This is again a totally unlikely situation, Dessen seems to love plonking her characters in impossible circumstances, apparently to make things more interesting. So what do we have here?

A girl who was ultra-fat with a mother who was ultra-fat, who both managed to shed their fat and entirely change their eating habits within a short time frame. Not just that, the mother becomes a Jane Fonda-style aerobics queen, as rich as you want it, while the girl suffers through high school having never mentally caught up with her loss of weight. She's still being bullied like hell (which sort of stretches credibility, as she now is a) slim and b) daughter of a rich and famous mum), and gets dumped on her aunt for summer holidays. The aunt, guess what?, is as fat as Colie and her mum used to be, a loony artist laughed at by the whole village. In her cellar lives another artist, a boy having similar acceptance problems with his - also rich - father. To fatten unlikely things up a bit we get a beautiful waitress who also once was an ugly (very fat) duckling and Colie's nemesis from school suddenly shows up in her many miles removed summer residence.

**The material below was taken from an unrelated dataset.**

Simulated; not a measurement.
{"formula": "SrCoN3", "space_group": "C2/m", "property": "lattice thermal conductivity", "of": {"temperature_K": 300}, "method": {"name": "the phonons' Boltzmann equation with three-phonon, four-phonon and isotope scattering but none by spins, and wave-like tunnelling between branches, on forces from r²SCAN", "program": "The DFT code, phono3py 4.13 and FourPhonon 1.3, with our own scripts for the force constants", "known_error": "In our test of r²SCAN near 300 K on 7 crystals with such strongly damped phonons, it was typically a factor of 1.4 from the measured value, and mostly too low. None of those was a metal or a magnet, or held hydrogen."}, "notes": ["The crystal is taken as perfectly ordered, and any mixing of its elements on one kind of site, as in a solid solution, would usually lower the conductivity, and greatly if their masses differ widely.", "The conductivity is a mean over directions, for the perfect lattice as it is at 0 K, whether or not that survives to this temperature.", "The force constants were fitted to the forces in 64 randomly displaced supercells, with Born charges found by perturbation theory with PBEsol+U, on the crystal as relaxed in that, with a U of 3.32 eV on Co.", "The strongest bonds set the cubic forces' share, which says little of a loosely held atom.", "The carriers' medians are weighted by the heat that each mode carries, and that of the free path needn't be the product of the other two. These medians follow whichever modes still carry the heat, so more scattering can raise them.", "The carriers' speed along a direction is only its part that way, and the figures that name no direction are of the mean.", "Branches are counted from the lowest at each wavevector.", "The phonons' mesh has 910 wavevectors, and a listed mode's share of the heat is that of all its equivalent wavevectors together. The modes nearest Γ also stand for the longer waves that the mesh misses, so their shares, and those of the lowest frequencies, depend on the mesh. The four-phonon rates are sampled at random, so the lifetime and share of a mode that is scattered mostly that way can be far off.", "Tunnelling between branches is in the conductivity, and is left out of the shares of the heat and of the medians.", "An element's sites are numbered in the order in which the structure lists them.", "The heat capacity and the diffusivity too are the vibrations' alone.", "Wavevectors q are in the reciprocal axes of the conventional cell.", "The remaining notes are on the crystal's structure and ground state.", "r²SCAN can choose the wrong magnetic order, or give one to a crystal that really has none."], "caution": "Some of these results are doubtful; see the notes after them.", "structure": {"cell": {"a": 11.33, "b": 4.002, "c": 7.525, "beta": 103.29}, "sites": [["Sr", "4i", 0.1776, 0, 0.2886], ["Co", "4i", 0.4613, 0, 0.3533], ["N", "4i", 0.3534, 0, 0.971], ["N", "4i", 0.3786, 0, 0.5331], ["N", "4i", 0.3968, 0, 0.127]], "relaxed_in": "r²SCAN", "starting_structure": "a calculated one from the Alexandria database"}, "values": {"conductivity_W_per_m_K": 1.8, "conductivity_by_axis_W_per_m_K": {"a": 2.3, "b": 1.0, "c": 1.9}, "isotopically_pure_conductivity_W_per_m_K": 1.8, "conductivity_in_100_nm_grains_W_per_m_K": 1.4, "conductivity_by_axis_within_one_100_nm_grain_W_per_m_K": {"a": 1.8, "b": 0.86, "c": 1.6}, "frequency_below_which_heat_is_carried_in_100_nm_grains_cm-1": {"50%": 49, "90%": 125}, "percent_of_heat_by_the_lowest_three_branches_in_100_nm_grains": 76, "lattice_thermal_diffusivity_mm2_per_s": 0.94, "isochoric_heat_capacity_MJ_per_m3_K": 1.89, "heat_carriers": {"median_free_path_nm": 16, "median_speed_km_per_s": 2.6, "median_lifetime_ps": 5.1, "percent_of_heat_capacity_that_carries_half_the_heat": 0.82}, "heat_carriers_along_the_best_direction": {"median_speed_km_per_s": 2.3, "median_lifetime_ps": 5.3, "percent_of_heat_capacity_that_carries_half_the_heat": 0.39}, "heat_carriers_along_the_worst_direction": {"median_speed_km_per_s": 1.5, "median_lifetime_ps": 5.4, "percent_of_heat_capacity_that_carries_half_the_heat": 0.5}, "frequency_below_which_heat_is_carried_cm-1": {"50%": 41, "90%": 113}, "percent_of_heat_by_frequency_cm-1": {"0 to 20": 13, "20 to 40": 34, "40 to 60": 22, "60 to 80": 12, "80 to 100": 5, "100 to 120": 5, "120 to 140": 3, "140 to 160": 2, "over 160": 3}, "percent_of_heat_by_branch": {"1": 25, "2": 32, "3": 25, "4": 4, "5": 3, "6": 3, "7 to 30": 9}, "modes_that_carry_the_most_heat": [{"branch": 3, "at": "q = (1/5, 0, 0)", "equivalent_wavevectors": 2, "frequency_cm-1": 31, "speed_km_per_s": 5.1, "lifetime_ps": 41, "percent_of_heat": 6.5}, {"branch": 2, "at": "q = (1/5, 0, 0)", "equivalent_wavevectors": 2, "frequency_cm-1": 12, "speed_km_per_s": 4.3, "lifetime_ps": 39, "percent_of_heat": 4.4}, {"branch": 1, "at": "q = (1/5, 1/13, 0)", "equivalent_wavevectors": 4, "frequency_cm-1": 16, "speed_km_per_s": 3.1, "lifetime_ps": 16, "percent_of_heat": 1.7}, {"branch": 3, "at": "q = (0, 1/13, 0)", "equivalent_wavevectors": 2, "frequency_cm-1": 25, "speed_km_per_s": 3.7, "lifetime_ps": 17, "percent_of_heat": 1.7}, {"branch": 1, "at": "q = (0, 1/13, 1/7)", "equivalent_wavevectors": 4, "frequency_cm-1": 14, "speed_km_per_s": 2.3, "lifetime_ps": 26, "percent_of_heat": 1.6}, {"branch": 1, "at": "q = (0, 0, 1/7)", "equivalent_wavevectors": 2, "frequency_cm-1": 10, "speed_km_per_s": 2.7, "lifetime_ps": 33, "percent_of_heat": 1.6}, {"branch": 3, "at": "q = (1/5, 0, −1/7)", "equivalent_wavevectors": 2, "frequency_cm-1": 36, "speed_km_per_s": 5.0, "lifetime_ps": 9.8, "percent_of_heat": 1.6}, {"branch": 3, "at": "q = (1/5, 1/13, 0)", "equivalent_wavevectors": 4, "frequency_cm-1": 36, "speed_km_per_s": 4.3, "lifetime_ps": 7.5, "percent_of_heat": 1.6}], "heat_capacity_weighted_anharmonic_linewidth_percent_of_frequency": 6.3, "that_linewidth_without_four_phonon_scattering_percent": 2.3, "cubic_forces_at_classical_thermal_displacements_percent_of_harmonic": 18, "four_phonon_percent_of_heat_carrying_phonons_scattering": 41, "tunnelling_percent_of_conductivity": 15}, "ground_state": {"method": "r²SCAN", "program": "dft", "energy_above_hull_meV_per_atom": 0, "magnetic_order": "antiferromagnetic"}, "notes_on_the_results": {"notes": ["Those differ slightly, which adds to the error of any difference between the runs, and can by itself fail a check.", "The forces are those of the antiferromagnetic state that was calculated, at 0 K. Its spins then have less symmetry than the crystal, so the fit averages the force constants over their domains, and misses the harmonic forces by 1.6%. Heat that the spins carry is left out, and so is their scattering of phonons. That scattering would lower the lattice's part, above all where the spins are disordered. In our test at 300 K, MnF₂, MnO and MnTe, and NiO and Fe₂O₃ with a U, came out at 0.7 to 1.4 times their measured conductivities, but Cr₂O₃ at 3.4 times.", "The conductivity would be 91% higher without four-phonon scattering, and unchanged in the relaxation-time approximation. The rise without four-phonon scattering is more than those collisions' share suggests, partly since it rests on modes with little other scattering, which are sampled coarsely.", "Our own correction for the longest sound waves, which phono3py's mesh samples poorly, gives 12% of the conductivity.", "The grains' walls are taken to scatter every phonon. The conductivity in grains includes 0.26 W/(m K) of tunnelling, which was calculated again with the walls' scattering added to the modes' widths. The values by axis within one grain include tunnelling.", "Tunnelling isn't calculated again for the mean values without four-phonon scattering and with one isotope of each element, but is held at 0.26 W/(m K).", "By the fitted force constants, the lowest optical mode at Γ is 87 cm⁻¹, moving the atoms mostly along b, with 78% of its kinetic energy on Co and 20% on N (19% on N3); and the lowest mode of the waves that double the cell, at q = (0, 0, 1/2), is 29 cm⁻¹, moving the atoms mostly along a, with 53% of its kinetic energy on Sr, 35% on Co and 12% on N. Under 40 cm⁻¹ the fit can be off by tens of cm⁻¹, and can hide a weak instability. A mode can be low because its atoms are heavy, so these shares needn't show which atom is held most loosely.", "At 300 K its phonons are strongly damped. Heat then also shifts their frequencies, which is left out, and can change the value by a third or more.", "The widths and the four-phonon share may be too high, and the conductivity too low, since the crystal has stiff bonds, with phonons up to 1929 cm⁻¹, and where such bonds swing, as in a molecular ion, this method can overstate four-phonon scattering.", "A separate calculation of its harmonic spectrum, by frozen waves, found no imaginary mode at its own wavevectors.", "The remaining notes are on the crystal's structure and ground state.", "Without a U, the gap in r²SCAN of a compound with moments on an open d shell can be several times too narrow."]}, "run_times": {"this_property": ["Drawing of randomly displaced supercells: 2 s on 4 vCPUs (AMD EPYC).", "r²SCAN single point, 73 runs (spin-polarised): from 20 s (60 atoms, 6 k-points) to 1.9 min (100 atoms, 12 k-points) on 16 vCPUs (AMD EPYC), summing to 56 min.", "r²SCAN single point (100 atoms, 9 k-points, spin-polarised): 11 min on 16 vCPUs (AMD EPYC).", "PBEsol+U single point, 4 runs (20 atoms, spin-polarised): from 9 s (18 k-points, light settings) to 18 s (36 k-points) on 4 vCPUs (AMD EPYC), summing to 54 s.", "PBEsol+U single point, 2 runs (20 atoms, spin-polarised): 19 s (144 k-points) and 20 s (140 k-points) on 16 vCPUs (AMD EPYC).", "PBEsol+U search for the lowest filling of the orbitals, 2 runs (20 atoms, 12 k-points, spin-polarised, light settings): 10 to 22 s each on 4 vCPUs (AMD EPYC).", "PBEsol+U relaxation (20 atoms, 60 k-points, spin-polarised, 8 steps): 28 s on 16 vCPUs (AMD EPYC).", "PBEsol+U single point with band energies, 3 runs (20 atoms, 140 k-points, spin-polarised): from 17 s (bands at 15 k-points) to 46 s (bands at 227 k-points) on 16 vCPUs (AMD EPYC), summing to 97 s.", "PBEsol+U DFPT permittivity and Born charges with their ground state (20 atoms, 80 k-points, further k-points of its own for the field's response, spin-polarised): 3.1 min on 16 vCPUs (AMD EPYC).", "phono3py and FourPhonon, phonon Boltzmann transport with three-phonon scattering and randomly sampled four-phonon processes, after a fit of force constants to given forces (10 atoms, 910 three-phonon q-points): 4.8 min on 16 vCPUs (Intel Xeon).", "Together these used 21 vCPU-hours."]}}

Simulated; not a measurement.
{"series": "Interstitial O at the interface, for amorphous Al₂O₃ between electrodes, by the electrode", "what_changes": "the electrode", "about": "These values are gathered from the members' own records, and the series may have further members that aren't given here. A pair of members is compared in the methods that have both. The methods disagree on it if two put it in opposite orders, each by more than any stated margin, and it's otherwise too close to tell if one is within that margin. Signs are counted likewise. A percentage is null where the mean size is within the margin. Agreement between methods doesn't show that they're right.", "quantities": [{"quantity": "the formation energy at the electrode's Fermi level, with atoms from their elements, in eV", "methods_and_checks": ["Plane-wave PAW DFT, with waves that fade out about a cutoff of 510 eV and end at 561, a shifted 2×2×1 k-mesh and 0.2 eV of Gaussian smearing, extrapolated to none. The meta-GGA r²SCAN relaxed all the atoms, and so did the screened hybrid HSE06 for a defect that was put over 3.5 Å into the oxide. The other values, with the meta-GGA LAK's and the GGA PBEsol's, are single points on r²SCAN's structures. Each functional's last run had a search for lower electronic states, and a free spin unless a note says otherwise. A hybrid gives the oxide the widest gap of these, and is the least suited to the metal. Against 10 measured barriers for electrons, in stacks with stoichiometric interfaces, HSE06 was 1.34 eV off on average (42% of their size), mostly too low. That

Dessen lost me again on the credibility-meter halfway through. Sorry, what a load of bull does she want to sell?

But that's not the worst part, nor that Colie is quite a bit of a whiner, and loads of people are described as being pretty dysfunctional. What angered me was that Dessen at no point questioned the hazing and bullying background she uses to create a plot with. There simply is no criticism of a society which creates a schooling situation that is geared to ostracize and belittle a subset of its members. There's no insight into the fact that what is done there isn't just everyday and not exactly nice, but that it is as much aggression, violation and harm as taking a knife to people. Oh sure, Colie whinges about the bad girls and boys who ridicule her, but at the same time Dessen buys into why they do it too!

It is not some change of the bullies, or awakening of the school system, or authorities, or whatever which puts an end to all this. Instead it is the fact that Colie lost 50 pounds and her new friends show her how to dress nice, how to put on make up and use nail polish and pluck her eyebrows. Colie doesn't deal with the bullying, she changes herself so that she can't be bullied because now she adheres to the concept of artificial and superficial beauty that those bullying her demand. And of course she gets not just one, but two boys in the aftermath of heeling to those societal concepts.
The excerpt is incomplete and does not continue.